The scientific principle observed here is that the velocity of vapors rising through the restriction tends to both mix with the falling heavy vapor so that it loses its high density and becomes a moderate density mix of steam and solvent. Additionally, the velocity of the fluid develops a slight pressure drop. This pressure drop will tend to retard the fall of heavy fluid until the mixing occurs just above the mixing zone 20. It will be understood that the wall 18 of the housing, at the mixing zone 20, is intentionally conical in shape to define the mixing zone 20. It will further be understood, however, that other restrictions defining a mixing zone can be employed. For example, an annular baffle 24, generally conical in shape may be employed to define a restriction and a mixing zone. Such a baffle 24 is illustrated in phantom line in Fig. 1. It will be understood that it is possible to employ both the conical baffle 24 and the conical portion 20 of the housing wall 22 to jointly define the restriction and the mixing zone 20 thereby. Such a restriction, again, is intentional to obtain the mixing function. The mixing function, in accordance with the present invention, is far greater than that which exists in a traditional DT system. For most applications, the restricted flow velocity is calculated so as to be sufficient to cause turbulent flow. Absent a construction wherein a restriction is defined, the heavy solvent mass will often fall down into lower portions of the housing 10, go down with the meal being treated, and will cause high loss of solvent in the meal at the discharge from the housing 10.

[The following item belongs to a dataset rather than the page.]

a mean-field microkinetic model on r²SCAN+rVV10//rev-vdW-DF2 (worse than guessing on published processes) run on thermal ALD of Rh on the Rh(111) surface from alternating pulses of [RhCl(CO)2]2 and H2O2, doses: 10 Pa for 2 s then 100 Pa for 10 s, with 5 s purges (remark: this model missed its lab check; the model has no sink for the precursor's carbon, so any that stays limits growth; the slab's lower magnetic state isn't used; self-limited growth) finished: net Rh GPC at 300 °C = 8.4 atoms/nm²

Computed values

one sulfur atom on defect-free free-standing hexagonal bilayer SiO₂ / HSE06-D3(BJ) on r2SCAN+rVV10 geometries (remark: r2SCAN+rVV10 missed the one such barrier measured; the atom probably desorbs more easily than it passes; partly strain, at r2SCAN+rVV10's lattice constant) / activation energy for crossing the sheet from the site where it lands: 0.75 eV / barrier to pass through the sheet from its deepest site: 0.71 eV
one Ni atom on free-standing monolayer h-BN with a four-atom hole (one N and its three neighbours) whose 6 rim atoms each carry one H / rev-vdW-DF2 on r2SCAN+rVV10 geometries (remark: not checked against measurements; a trap on the path costs more to leave) / permeation barrier across the sheet, referenced to the landing site: 0.37 eV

Various alternative constructions creating the restriction and mixing zone are envisioned. While Fig. 1 shows a planar baffle 24, an alternative to a planar baffle is illustrated in FIG. 2. Fig. 2 illustrates arcuate vanes for redirecting heavy vapors in a desired direction.
It will be understood that this disclosure, in many respects, is only illustrative. Changes may be made in details, particularly in matters of shape, size, material, and arrangement of parts without exceeding the scope of the invention. Accordingly, the scope of the invention is as defined in the language of the appended claims.

Claims

A desolventizer toaster (DT) having a housing (10) mounting a plurality of generally parallel, vertically spaced trays (12, 12') there within,
a first set of the trays (12) each having a peripheral edge engaging an inner surface of a wall (18) defining the housing (10), and
a second set of the trays (12') each having an edge, generally concentric to, and spaced inwardly from said inner surface of said wall (18) defining the housing (10), wherein
the first set of trays (12) are located below the second set of trays (12'),
a restricted fluid passage providing a vapor mixing zone (20) for lower density fluid that passes upwardly proximate said first set of trays (12) and higher density fluid that passes downwardly proximate said second set of trays (12'),
having an annular baffle (24) extending radially outwardly from a lowermost of said second trays (12') within said vapor mixing zone (20) wherein said wall (18) defining said housing (10) includes an axially extending annular zone as the vapor mixing zone (20) which is generally conical in shape,
characterized by
an annular tube manifold (28) having a multiplicity of circumferentially spaced orifices adapted to direct steam radially outwardly into the vapor mixing zone (20) to facilitate mixing of vapors.